The Case Against Autodecode

Tue May 31 10:33:51 PDT 2016

On Friday, May 27, 2016 16:41:09 Andrei Alexandrescu via Digitalmars-d wrote:
> On 05/27/2016 03:43 PM, H. S. Teoh via Digitalmars-d wrote:
> > That's what we've been trying to say all along!
>
> If that's the case things are pretty dire, autodecoding or not. -- Andrei

True enough. Correctly handling Unicode in the general case is ridiculously
hard - especially if you want to be efficient. We could do everything at
the grapheme level to get the correctness, but we'd be so slow that it would
be ridiculous.

Fortunately, many string algorithms really don't need to care much about
Unicode so long as the strings involved are normalized.
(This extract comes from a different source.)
[1.47, 7.37, 47.74], [-0.18, 8.3, 46.21], [-1.83, 7.37, 43.19], [-0.18, 6.44, 41.67], [-1.84, 7.37, 40.14], [-0.18, 6.43, 37.08], [-0.18, 8.32, 35.55], [-0.18, 6.43, 34.02], [-0.14, 8.34, 31.02], [1.47, 7.36, 29.49], [-0.17, 8.25, 27.97], [1.47, 5.48, 49.27], [-1.83, 13.0, 47.74], [1.47, 5.48, 46.21], [-0.18, 4.55, 43.19], [1.47, 3.62, 41.67], [-0.18, 4.55, 40.14], [1.47, 3.61, 37.08], [1.47, 5.5, 35.55], [1.47, 3.61, 34.02], [1.47, 5.42, 30.96], [-1.75, 12.97, 29.44], [1.49, 5.44, 28.01]], "largest_force_eV_per_A": 0.062}, "notes_on_the_results": {"warnings": ["The slab of SiO₂ carries a field, by which its levels are put 0.41 eV higher at the interface than in its middle. The values are less sure for that.", "Alone, the slab of SiO₂ has states deep in its gap, as a face that isn't fully reconstructed does. Its bare levels, the dipole and the work may therefore be far from a real surface's, and so may the line-up where the crystals hardly bond.", "Alone, the slab of MoS₂ has states deep in its gap, as a face that isn't fully reconstructed does. Its bare levels, the dipole and the work may therefore be far from a real surface's, and so may the line-up where the crystals hardly bond."]}, "run_times": ["structure search with the learned potential PET-MAD and D3 (228 atoms): 604 s on 16 vCPUs (AMD EPYC).", "r²SCAN+rVV10 potentials and edges of a bulk crystal in our DFT code, 2 runs (3 to 12 atoms): 4 to 9 s each on 16 vCPUs (AMD EPYC).", "HSE06 band edges of a bulk crystal in our DFT code, 2 runs (3 to 12 atoms): 8 to 17 s each on 16 vCPUs (AMD EPYC).", "r²SCAN+rVV10 relaxation of a slab in our DFT code, 3 runs (108 to 228 atoms): 34 to 1,099 s each on 16 vCPUs (AMD EPYC).", "r²SCAN+rVV10 single point of a slab in our DFT code (228 atoms): 326 s on 60 vCPUs (AMD EPYC).", "r²SCAN+rVV10 single point of a slab in our DFT code, 2 runs (108 to 120 atoms): 51 to 77 s each on 16 vCPUs (AMD EPYC)."]}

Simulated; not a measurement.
{"formula": "Ta2Ni3S8", "space_group": "Pbam", "property": "phonon spectrum", "method": {"name": "harmonic phonons by finite displacements in r²SCAN", "program": "The DFT code for the forces and phonopy 4.13 for the interpolation, with our own scripts for the force constants and sums", "known_error": "In our tests of r²SCAN on insulators without moments, the highest optical frequency at Γ, without any longitudinal shift, was typically 1.3% from the measured one (91 crystals) and the entropy at 298 K 1.2% (62), with nine in ten within about 6 and 4%, but one soft polar mode was 30% too low."}, "notes": ["The force constants are from frozen waves at 8 distinct wavevectors, on a superlattice that is at least 6 Å across.", "The LO–TO splitting is from Born charges and ε∞ found by perturbation theory with r²SCAN.", "On a superlattice under 10 Å across the displacements may be off by 5% or more, since it has few of the long waves on which they rest.", "The sums over the modes are given whether or not the crystal survives to each temperature, and leave out anharmonicity and thermal expansion.", "An instability between the calculated wavevectors could be missed, as could a weak one to a uniform strain.", "The Debye temperature is that of a Debye spectrum with the same mean frequency, and can lie far from the usual one, which rests on the sound waves.", "The dispersion's lines are in the reciprocal axes of the conventional cell, and run from Γ up to the wave that doubles the primitive cell. A point with * is interpolated, which is least sure for the lowest branches, and can make a real mode imaginary. At ζ = 0 the longitudinal modes have their shift for that direction. On a superlattice under 10 Å across, a low mode with * can be off by half or more, as one was in our test of HfVGe.", "Wavevectors q are in the reciprocal axes of the conventional cell.", "The values leave out spin–orbit coupling."], "values": {"has_imaginary_modes": false, "highest_frequency_cm-1": 417, "optical_frequencies_at_gamma_cm-1": [33, 38, 54, 56, 69, 76, 77, 83, 83, 99, 99, 103, 105, 113, 116, 117, 118, 138, 138, 153, 162, 178, 181, 196, 197, 204, 206, 247, 254, 254, 255, 267, 275, 275, 276, 278, 279, 280, 290, 290, 291, 291, 292, 292, 294, 301, 309, 310, 311, 328, 329, 330, 339, 340, 340, 342, 342, 348, 357, 359, 360, 383, 389, 393, 395, 398, 400, 402, 402, 402, 404, 413, 415, 416, 416], "frequencies_at_zone_boundary_cm-1": {"q = (0, 1/2, 0)": [22, 22, 26, 26, 45, 45, 55, 55, 70, 70, 96, 96, 102, 102, 102, 102, 108, 108, 117, 117, 138, 138, 159, 159, 183, 183, 196, 196, 206, 206, 250, 250, 255, 255, 269, 269, 277, 277, 277, 277, 286, 286, 291, 291, 292, 292, 293, 293, 304, 304, 311, 311, 328, 328, 336, 336, 340, 340, 342, 342, 352, 352, 360, 360, 385, 385, 394, 394, 400, 400, 402, 402, 404, 404, 413, 413, 416, 416], "q = (1/2, 1/2, 0)": [29, 29, 36, 36, 44, 44, 58, 58, 65, 65, 92, 92, 96, 96, 110, 110, 111, 111, 115, 115, 138, 138, 159, 159, 179, 179, 200, 200, 202, 202, 250, 250, 255, 255, 271, 271, 277, 277, 277, 277, 285, 285, 291, 291, 292, 292, 292, 292, 305, 305, 311, 311, 330, 330, 334, 334, 341, 341, 341, 341, 352, 352, 359, 359, 386, 386, 394, 394, 398, 398, 402, 402, 405, 405, 414, 414, 416, 416], "q = (1/2, 0, 0)": [34, 34, 38, 38, 46, 46, 52, 52, 66, 66, 85, 85, 102, 102, 108, 108, 113, 113, 115, 115, 138, 138, 160, 160, 179, 179, 197, 197, 204, 204, 250, 250, 255, 255, 271, 271, 276, 276, 278, 278, 285, 285, 291, 291, 292, 292, 292, 292, 306, 306, 311, 311, 329, 329, 335, 335, 341, 341, 341, 341, 352, 352, 359, 359, 387, 387, 394, 394, 398, 398, 402, 402, 406, 406, 413, 413, 416, 416], "q = (0, 0, 1/2)": [100, 105, 107, 108, 110, 111, 118, 121, 122, 125, 133, 137, 137, 142, 146, 147, 163, 164, 176, 178, 179, 183, 196, 197, 202, 202, 204, 205, 205, 210, 229, 229, 233, 233, 281, 283, 296, 297, 297, 298, 305, 305, 307, 310, 318, 318, 318, 318, 319, 319, 323, 323, 327, 329, 330, 331, 331, 333, 336, 341, 345, 347, 348, 349, 354, 355, 356, 356, 388, 388, 390, 393, 397, 398, 402, 404, 405, 408], "q = (1/2, 0, 1/2)": [101, 101, 108, 108, 109, 109, 119, 119, 123, 123, 137, 137, 138, 138, 154, 154, 155, 155, 177, 177, 181, 181, 202, 202, 203, 203, 204, 204, 205, 205, 231, 231, 232, 232, 282, 282, 297, 297, 297, 297, 304, 304, 310, 310, 316, 316, 318, 318, 320, 320, 323, 323, 328, 328, 330, 330, 332, 332, 339, 339, 346, 346, 348, 348, 355, 355, 355, 355, 388, 388, 394, 394, 395, 395, 403, 403, 406, 406], "q = (0, 1/2, 1/2)": [103, 103, 108, 108, 110, 110, 120, 120, 123, 123, 137, 137, 137, 137, 148, 148, 163, 163, 177, 177, 182, 182, 196, 196, 202, 202, 204, 204, 208, 208, 229, 229, 233, 233, 282, 282, 296, 296, 298, 298, 304, 304, 310, 310, 316, 316, 318, 318, 320, 320, 323, 323, 328, 328, 330, 330, 332, 332, 339, 339, 346, 346, 348, 348, 355, 355, 356, 356, 388, 388, 391, 391, 398, 398, 403, 403, 407, 407], "q = (1/2, 1/2, 1/2)": [103, 103, 107, 107, 109, 109, 119, 119, 123, 123, 137, 137, 137, 137, 154, 154, 155, 155, 176, 176, 182, 182, 202, 202, 203, 203, 204, 204, 205, 205, 231, 231, 232, 232, 282, 282, 297, 297, 297, 297, 304, 304, 308, 308, 318, 318, 318, 318, 318, 318, 323, 323, 328, 328, 331, 331, 331, 331, 339, 339, 346, 346, 348, 348, 355, 355, 356, 356, 388, 388, 394, 394, 394, 394, 403, 403, 406, 406]}, "dispersion_cm-1": {"(ζ, 0, 0)": {"ζ = 0": [0, 0, 0, 33, 38, 54, 56, 69, 76, 77, 83, 83, 99, 99, 103, 105, 113, 116, 117, 118, 138, 139, 153, 165, 178, 181, 196, 197, 206, 207, 247, 254, 254, 255, 267, 275, 275, 276, 278, 279, 281, 289, 290, 291, 291, 292, 292, 294, 301, 309, 310, 311, 328, 329, 330, 339, 340, 340, 342, 342, 348, 357, 359, 360, 383, 389, 393, 395, 398, 401, 402, 402, 402, 406, 413, 415, 416, 416], "ζ = 1/4*": [17, 21, 23, 37, 47, 48, 54, 63, 66, 76, 79, 94, 95, 102, 103, 108, 113, 114, 117, 117, 138, 138, 156, 164, 178, 181, 194, 201, 203, 207, 248, 252, 255, 255, 268, 274, 275, 276, 278, 279, 282, 288, 290, 291, 291, 292, 292, 293, 303, 308, 310, 311, 329, 329, 331, 338, 340, 340, 341, 342, 349, 355, 359, 360, 384, 388, 393, 394, 398, 400, 400, 403, 404, 406, 413, 414, 416, 416], "ζ = 1/2": [34, 34, 38, 38, 46, 46, 52, 52, 66, 66, 85, 85, 102, 102, 108, 108, 113, 113, 115, 115, 138, 138, 160, 160, 179, 179, 197, 197, 204, 204, 250, 250, 255, 255, 271, 271, 276, 276, 278, 278, 285, 285, 291, 291, 292, 292, 292, 292, 306, 306, 311, 311, 329, 329, 335, 335, 341, 341, 341, 341, 352, 352, 359, 359, 387, 387, 394, 394, 398, 398, 402, 402, 406, 406, 413, 413, 416, 416]}, "(0, ζ, 0)": {"ζ = 0": [0, 0, 0, 33, 38, 54, 56, 69, 76, 77, 83, 83, 99, 100, 103, 105, 113, 116, 117, 118, 138, 139, 153, 162, 178, 186, 196, 197, 205, 206, 247, 254, 254, 255, 267, 275, 275, 276, 278, 279, 280, 290, 290, 291, 291, 292, 292, 294, 301, 309, 310, 311, 329, 329, 330, 339, 340, 340, 342, 342, 348, 357, 360, 361, 383, 389, 393, 395, 399, 401, 402, 402, 402, 404, 413, 415, 416, 416], "ζ = 1/4*": [12, 15, 20, 30, 38, 54, 56, 60, 71, 74, 89, 91, 100, 100, 103, 104, 110, 114, 117, 117, 138, 138, 155, 162, 179, 185, 196, 197, 205, 206, 248, 252, 255, 255, 267, 272, 276, 276, 278, 278, 283, 289, 291, 291, 292, 292, 292, 294, 302, 307, 310, 311, 328, 329, 332, 338, 340, 340, 342, 342, 349, 355, 360, 361, 383, 387, 394, 395, 399, 400, 401, 402, 403, 404, 413, 414, 416, 416], "ζ = 1/2": [22, 22, 26, 26, 45, 45, 55, 55, 70, 70, 96, 96, 102, 102, 102, 102, 108, 108, 117, 117, 138, 138, 159, 159, 183, 183, 196, 196, 206, 206, 250, 250, 255, 255, 269, 269, 277, 277, 277, 277, 286, 286, 291, 291, 292, 292, 293, 293, 304, 304, 311, 311, 328, 328, 336, 336, 340, 340, 342, 342, 352, 352, 360, 360, 385, 385, 394, 394, 400, 400, 402, 402, 404, 404, 413, 413, 416, 416]}, "(0, 0, ζ)": {"ζ = 0": [0, 0, 0, 33, 38, 54, 56, 69, 76, 77, 83, 83, 99, 99, 103, 105, 113, 116, 118, 118, 138, 144, 153, 162, 178, 181, 196, 197, 205, 206, 247, 254, 254, 255, 267, 275, 275, 276, 278, 279, 280, 289, 290, 291, 291, 292, 292, 294, 301, 309, 310, 319, 328, 329, 330, 339, 340, 340, 342, 345, 348, 357, 359, 360, 383, 389, 393, 395, 398, 401, 402, 402, 402, 404, 413, 415, 416, 416], "ζ = 1/4*": [64, 65, 83, 84, 85, 86, 93, 102, 115, 122, 122, 127, 129, 130, 131, 136, 137, 143, 146, 153, 168, 169, 182, 183, 186, 186, 197, 197, 199, 200, 251, 252, 256, 256, 269, 269, 270, 272, 288, 289, 290, 292, 294, 295, 304, 308, 310, 312, 313, 318, 319, 320, 324, 328, 329, 330, 337, 338, 340, 340, 341, 344, 354, 354, 374, 376, 377, 378, 391, 394, 395, 396, 400, 401, 407, 408, 411, 412], "ζ = 1/2": [100, 105, 107, 108, 110, 111, 118, 121, 122, 125, 133, 137, 137, 142, 146, 147, 163, 164, 176, 178, 179, 183, 196, 197, 202, 202, 204, 205, 205, 210, 229, 229, 233, 233, 281, 283, 296, 297, 297, 298, 305, 305, 307, 310, 318, 318, 318, 318, 319, 319, 323, 323, 327, 329, 330, 331, 331, 333, 336, 341, 345, 347, 348, 349, 354, 355, 356, 356, 388, 388, 390, 393, 397, 398, 402, 404, 405, 408]}}, "density_of_states": {"bin_width_cm-1": 25, "percent_of_modes": [0, 1, 3, 5, 7, 8, 5, 6, 4, 2, 6, 9, 11, 12, 5, 8, 7]}, "mean_frequency_cm-1": 256, "mean_frequency_by_element_cm-1": {"Ni": 225, "Ta": 150, "S": 294}, "debye_temperature_of_the_mean_frequency_K": 491, "widest_gap_cm-1": 16, "branch_groups": [{"branches": 30, "range_cm-1": [0, 213], "kinetic_energy_percent": {"Ni": 37, "Ta": 34, "S": 29}}, {"branches": 48, "range_cm-1": [229, 417], "kinetic_energy_percent": {"S": 82, "Ni": 14}}], "zero_point_energy_meV_per_atom": 47.6, "vibrational_free_energy_meV_per_atom": {"50 K": 47, "100 K": 45, "200 K": 33, "298 K": 12, "600 K": -92, "1000 K": -289}, "vibrational_entropy_J_per_K_mol_atoms": {"50 K": 1.8, "100 K": 6.4, "200 K": 16.4, "298 K": 24.5, "600 K": 40.7, "1000 K": 53.1}, "isochoric_heat_capacity_J_per_K_mol_atoms": {"50 K": 3.7, "100 K": 10.2, "200 K": 18.6, "298 K": 21.7, "600 K": 24.1, "1000 K": 24.6}, "isochoric_specific_heat_at_298_K_J_per_g_K": 0.354, "mean_on_site_force_constant_N_per_m": {"Ni": 210, "Ta": 331, "S": 179}, "rms_displacement_along_one_axis_at_298_K_Å": {"Ni": 0.081, "Ta": 0.072, "S": 0.083}, "rms_displacement_along_one_axis_at_0_K_Å": {"Ni": 0.041, "Ta": 0.029, "S": 0.047}, "rms_displacement_by_axis_at_298_K_Å": {"Ni": {"a": 0.082, "b": 0.081, "c": 0.08}, "Ta": {"a": 0.074, "b": 0.076, "c": 0.065}, "S": {"a": 0.086, "b": 0.084, "c": 0.081}}}, "structure": {"cell": {"a": 10.36, "b": 14.264, "c": 3.327}, "sites": [["Ni", "2a", 0, 0, 0], ["Ni", "4g", 0.1484, 0.2681, 0], ["Ta", "4h", 0.1888, 0.8742, 0.5], ["S", "4g", 0.015, 0.8455, 0], ["S", "4g", 0.2122, -0.0002, 0], ["S", "4h", 0.0788, 0.3604, 0.5], ["S", "4h", 0.2321, 0.7086, 0.5]], "relaxed_in": "r²SCAN", "starting_structure": "a measured one from the Crystallography Open Database"}, "ground_state": {"method": "r²SCAN", "program": "dft", "energy_above_hull_meV_per_atom": 0, "magnetic_order": "none"}, "notes_on_the_results": {"notes": ["The optical frequencies at Γ are without the shift of the longitudinal modes, which takes none above the highest.", "The zone's boundary is listed only where a wave doubles the cell. The softest mode there has 48% of its kinetic energy on Ta, 33% on S and 20% on Ni, and moves the atoms mostly along c.", "The remaining notes are on the crystal's structure and ground state.", "At its size, the gap in r²SCAN is typically 20 to 40% too narrow, by our tests, and can be under half the real one."]}, "run_times": {"this_property": ["r²SCAN single point, 115 runs: from 31 s (26 atoms, 128 k-points) to 2.1 min (52 atoms, 64 k-points) on 16 vCPUs (AMD EPYC), summing to 2.5 h.", "r²SCAN DFPT permittivity and Born charges with their ground state (26 atoms, 60 k-points, 144-point k-mesh for the density and further k-points of its own for the field's response): 4.7 min on 16 vCPUs (AMD EPYC).", "phonopy, phonon spectrum and thermal properties from given force constants (26 atoms): 8 s on 4 vCPUs (Intel Xeon).", "phonopy, phonon density of states from given force constants (26 atoms): 2 s on 4 vCPUs (Intel Xeon).", "phonopy, phonon dispersion from given force constants (26 atoms): 2 s on 4 vCPUs (Intel Xeon).", "Together these used 41 vCPU-hours."]}}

For instance, a
function like find can usually compare code units without decoding anything
(though even then, depending on the normalization, you run the risk of
finding a part of a character if it involves combining code points - e.g.
searching for e could give you the first part of é if its encoded with the e
followed by the accent).

But ultimately, fully correct string handling requires having a far better
understanding of Unicode than most programmers have. Even the percentage of
programmers here that have that level of understanding isn't all that great
- though the fact that D supports UTF-8, UTF-16, and UTF-32 the way that it
does has led a number of us to dig further into Unicode and learn it better
in ways that we probably wouldn't have if all it had was char. It highlights
that there is something that needs to be learned to get this right in a way
that most languages don't.

- Jonathan M Davis